Like I mentioned
a few days ago, a split seems to be forming
within the mujahideen shura
in Fallujah, and some of the city's residents are getting ready to boot out Abu Musab Zarqawi terrorist group, Monotheism and Jihad. This wouldn't be the first time local insurgents in Fallujah have expelled foreign fighters, but it's obviously a pretty major development.

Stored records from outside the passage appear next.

| Crystal | Method | Remark | Density (d) [g/cc] |
|---|---|---|---|
| Fe–Al–Si glass (60 at.% Fe, 17 at.% Al and 23 at.% Si) | ML-DFT-r2SCAN | a learned potential made the glass | 6.05 |
| amorphous In–Ag–Se (31 at.% In, 15 at.% Ag and 54 at.% Se) | ML-r2SCAN+rVV10 | a learned potential made the glass | 6.11 |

ML estimates for possibly hypothetical materials (not simulated directly)

We ran ML-r²SCAN with HSE06's shift on amorphous K54Ti43N3 oxide (remark: a learned potential made the glass; this method failed a lab check) and found that its predicted Tauc gap is 4.58 eV.

When NaFe$_{4}$GeO$_{7}$ (space group R$\bar{3}$, No. 148) is calculated with ML-r²SCAN+U and HSE06, the static dielectric constant is 14.8.

We ran ML-r2SCAN meta-GGA on a neutral sulfur vacancy (VS) in Ba$_{2}$Cu$_{2}$Mn$_{2}$S$_{5}$ (space group C2/m, No. 12) (under sulfur-rich conditions) and found that its formation energy is 3.18 eV.

When a neutral aluminum vacancy (VAl) in Rh$_{2}$GaAl$_{8}$ (space group C2/m, No. 12) (under aluminum-rich conditions) is calculated with ML-r2SCAN meta-GGA, the formation energy is 0.84 eV.

When SrO3 (space group Aea2) is calculated with ML-r²SCANh (remark: without LO-TO splitting), the highest zone-center phonon frequency is 947 cm-1.

We ran ML-r2SCAN meta-GGA on Sc$_{2}$SeOCl$_{2}$ (space group R3m, No. 160) and found that its electronic permittivity by r2SCAN is 4.71.

We ran ML-HSE06+SOC on the interface of Al$_{0.6875}$Ga$_{0.3125}$P$_{0.375}$Sb$_{0.625}$ with MgS, pseudomorphic on AlP(001) (remark: this method failed a lab check) and found that its hole barrier from the first layer into the second is 2.54 eV.

We ran ML-r2SCAN meta-GGA on SrMg$_{4}$Au$_{5}$ (space group P4/mmm, No. 123) and found that its bulk modulus is 73 GPa.

We ran ML-r2SCAN meta-GGA on La$_{6}$Si$_{6}$N$_{6}$O$_{17}$ (space group Cmc2$_{1}$, No. 36) and found that its mean electron effective mass is 8.5 m_e.

We ran ML-HSE06+SOC on the interface of In$_{0.1875}$Al$_{0.8125}$As with In$_{0.4375}$Al$_{0.5625}$As, pseudomorphic on Al$_{0.625}$Ga$_{0.375}$As(001) (remark: this method failed a lab check) and found that its hole barrier from the first layer into the second is -0.22 eV.

We ran ML-r2SCAN meta-GGA on YPt$_{2}$ on an In$_{2}$AsP(110) substrate and found that its interface energy is 0.29 J/m².

We ran an ML model of a dielectric-dependent hybrid+SOC on the interface of Y$_{0.5}$Bi$_{0.5}$GaO$_{3}$ with KTaO$_{3}$, pseudomorphic on LaGaO$_{3}$(001) (remark: this method failed a lab check) and found that its hole barrier from the first layer into the second is 1.05 eV.

We ran ML-r²SCAN+rVV10 with HSE06 band edges on a CoSi(110)/SrO(100) stack (remark: this method failed a lab check) and found that its electron barrier is 1.77 eV.

We ran ML-RPBE on HfPt$_{4}$Au$_{4}$ (110) (space group I4/mmm, No. 139) and found that its adsorption energy of H by RPBE is -0.13 eV.

When SrTaZn$_{3}$ (100) (space group Cmcm, No. 63) is calculated with ML-r²SCAN+rVV10, the surface energy is 1.25 J/m2.

When Pnnm FeAs2(101) on F-43m LiAlSi(110) is calculated with ML-r²SCAN+rVV10 with HSE06 band edges, the valence offset (film less substrate) is -0.44 eV.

I'm still not sure about this obsessive focus on Zarqawi though. Karl Vick's reporting in The Washington Post
makes Zarqawi out to be some chief mastermind, holding the city hostage, imposing his stringent Wahhabi brand of Islam on a town of otherwise well-meaning and pleasant Fallujans. But even without the foreign fighters, Fallujah has a good number of young Salafist clerics who command large audiences on Friday nights; Zarqawi certainly isn't the only source of militant fundamentalism in the city. Of course, Fallujans all want to talk about Zarqawi because they know the Americans are all focused on Zarqawi, but that doesn't mean Zarqawi's everything. Home-grown insurgents are all over the place: The Albuaisa tribe in particular, which comprises almost a fifth of the city, has sent hundreds of fighters into battle against the U.S. over the last year. These local insurgents certainly aren't as audacious or as well-funded as outside groups like Tawhid al-Jihad, but they're just as determined.
Don't get me wrong, if the U.S. and Allawi's interim government can isolate the foreign lunatics, drive them out, and negotiate a peace treaty with the rest of the city, that's obviously great news. But the cheerleaders should know that Zarqawi is a relatively minor problem, one that will have more significance here at home than in Iraq. The Sunnis still
have no real political representation: The largest Sunni political group, the Association of Muslim Scholars, plans to boycott the elections. If, come January, the city feels like it hasn't received a fair shake, there will be no end of insurgents ready to cause havoc.